2024-03-06 Cloud Email Outage
Incident Report for Schoolbox
Postmortem

Post Incident Report

On Wednesday 6th March it was identified that the server responsible for sending mail for all Cloud Instances was offline. This outage meant that any email sent from Schoolbox Cloud Instances would have been lost whilst the server was offline. Aside from their emails not being delivered, Users would not have had any feedback when attempting to send emails that their emails would not be delivered. This outage also affected automatically sent email, such as New Digests and other notification email. 

Root Cause

The root cause was a loss of IP address by the server, due to failure to successfully renew the DHCP Lease. The DHCP Lease failed to renew due to this expiry coinciding with automated server configuration update and verification process that increased the amount of memory being used, and hence not leaving sufficient memory for the DHCP Lease Renewal.  

Timeline

  • Email delivery failure for cloud instances begun at 4:45pm on Tuesday 5th March
  • The issue was identified around 9:07am on Wednesday 6th March
  • The issue was rectified around 9:30am via rebooting of the server

Short Term Remediation

  • The server was rebooted

Long Term Remediation

  • A review of the Cloud Email Delivery architecture is underway, with the aim of increasing the availability and scalability of Cloud Email Delivery

Learnings/Further Actions

  • Additional monitoring has been implemented to ensure timely notification of Priority 1 outage alerts to the relevant Schoolbox staff

I want to take this opportunity to apologise on behalf of Schoolbox for any inconvenience that was caused.

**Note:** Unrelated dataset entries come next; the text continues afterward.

[PBEsol] NbWCoAl6 (space group P2): enthalpy of formation = -0.15 eV/atom
[HSE06] PtCuGaCd (space group F-43m) (remark: without LO-TO splitting): top zone-centre optical mode = 166 1/cm
[PBEsol] NaSbS2 (sodium metathioantimonite) (space group P4/mmm): enthalpy of formation = -0.62 eV/atom
[optPBE-vdW] ScMnGe (space group P4/nmm): magnetization M = 0.74 Bohr magnetons per atom
[MS2] paraelectric barium aluminum oxide, under uniaxial strain of +2.4% in the [0001] direction: strain energy per atom = 4.979 meV atom⁻¹, stress along the uniaxial loading direction (positive for tension) = 4.672 GPa
[MACE-MPA-0 (machine-learned potential)] Y2SiCrO8 (space group I-4): elastic modulus C44 = 53.37 GPa, polycrystalline Poisson's ratio ν (Hill average) = 0.323, longitudinal wave velocity of the polycrystalline aggregate = 6.944 km s⁻¹, transverse acoustic velocity v_T in polycrystalline form = 3.552 km s⁻¹, θ_D from the mean sound velocity = 520.9 K
[r2SCAN] Be2AsN3 (space group Cmc2_1): theoretical direct gap E_g,dir = 4.437 eV
[r2SCAN] In3NAs2 (space group Imm2): atomic volume = 23.4 Å^3/atom
[r2SCAN] La4PdPt3Si4 (space group C2), -1% biaxial strain in the (001) plane: cell length a = 5.985 Å, cell length b = 14.48 Å, c-axis length = 6.108 Å, calculated density = 8.530 g/cm^3, average nearest-neighbor distance ⟨d_NN⟩ = 2.679 Å, shortest La–neighbor distance in the first coordination shell = 3.159 Å
[WC] Mg2SnTe4 (space group I-42m) (remark: doubtful: the differences between the cells may be largely numerical noise or rounding): modulus of rigidity (Hill average) = 9.83 GPa, isotropic Young's modulus in the Voigt–Reuss–Hill (VRH) scheme = 26.04 GPa, elastic modulus C11 = 30.97 GPa, elastic modulus C12 = 16.96 GPa, elastic modulus C13 = 24.06 GPa, elastic modulus C33 = 37.82 GPa
[MACE-MPA-0 (machine-learned potential)] InTe (indium(II) telluride) (space group Fm-3m): longitudinal wave velocity of the polycrystalline aggregate = 2.942 km s⁻¹, transverse acoustic velocity v_T in polycrystalline form = 1.524 km s⁻¹, θ_D from the mean sound velocity = 161.3 K [measured: InTe (I4/mcm): Debye temperature = 169 K (single crystal, calorimetric, T^3 term of the specific heat)]
[PET-OMat-S (machine-learned potential)] Rh5CuGa4 (space group P4/mmm): modulus of rigidity (Hill average) = 71.38 GPa, isotropic Young's modulus in the Voigt–Reuss–Hill (VRH) scheme = 188.9 GPa, elastic modulus C11 = 260.7 GPa, elastic modulus C12 = 142.8 GPa, elastic modulus C13 = 133.0 GPa, elastic modulus C33 = 267.9 GPa
[r2SCAN+SOC] chalcopyrite zinc tin antimonide (remark: doubtful: it includes the strain energy of another functional's geometry): enthalpy of formation = -0.11 eV/atom
[GW (G0W0@PBEsol)] ScGeBiTe4, 2D form, biaxially strained in plane by +3%: theoretical E_gap = 1.18 eV
[r2SCAN] ZnNi5 (space group Cmmm): magnetization M = 0.42 Bohr magnetons per atom
[r2SCAN] Zr4NiPt3Ge4 (space group Pm), under uniaxial strain of +1.5% in the [010] direction: cell length a = 6.632 Å, cell length b = 4.016 Å, c-axis length = 7.591 Å, calculated density = 10.67 g/cm^3, average nearest-neighbor distance ⟨d_NN⟩ = 2.592 Å, shortest Pt–neighbor distance in the first coordination shell = 2.519 Å
[PET-OMAD-S (machine-learned potential)] AgTl5 (space group P4/mmm): lowest optical phonon frequency at Γ (imaginary shown as negative) = 20.47 1/cm
[HSE06] Y4FeZn3 (space group P4/mmm) (remark: doubtful: the cell isn't fully relaxed): enthalpy of formation = -0.28 eV/atom
[PBEsol] Hf2FeCu (space group P4/mmm): lowest optical phonon frequency at Γ (imaginary shown as negative) = 78.22 1/cm
[PBEsol] InGaAlAs3 (space group P3m1) (remark: without LO-TO splitting): top zone-centre optical mode = 354 1/cm
[r2SCAN+D3(BJ)] C10H24P2O4 (space group C2/m), pressurized to 2 GPa (remark: doubtful): c-axis length = 7.943 Å
[PBEsol] Hf5N4 (space group I4/m): enthalpy of formation = -1.80 eV/atom
[r2SCAN] ZrMnNi6 (space group P4/mmm): atomic volume = 12.0 Å^3/atom
[HSE06+D3(BJ)] C6H4ClAs3 (space group P-1): theoretical direct gap E_g,dir = 1.507 eV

Multiple teams were a part of this PIR process and we are all aware of the learnings and will continue to make on-going improvements across our systems.

Posted Mar 13, 2024 - 23:40 UTC

Resolved
The cloud email server experienced a major outage on 2024-03-05 at around 16:45 AEDT. It remained offline until 09:30 AEDT on 2024-03-06. All emails sent during this period will have been lost.
Posted Mar 05, 2024 - 22:30 UTC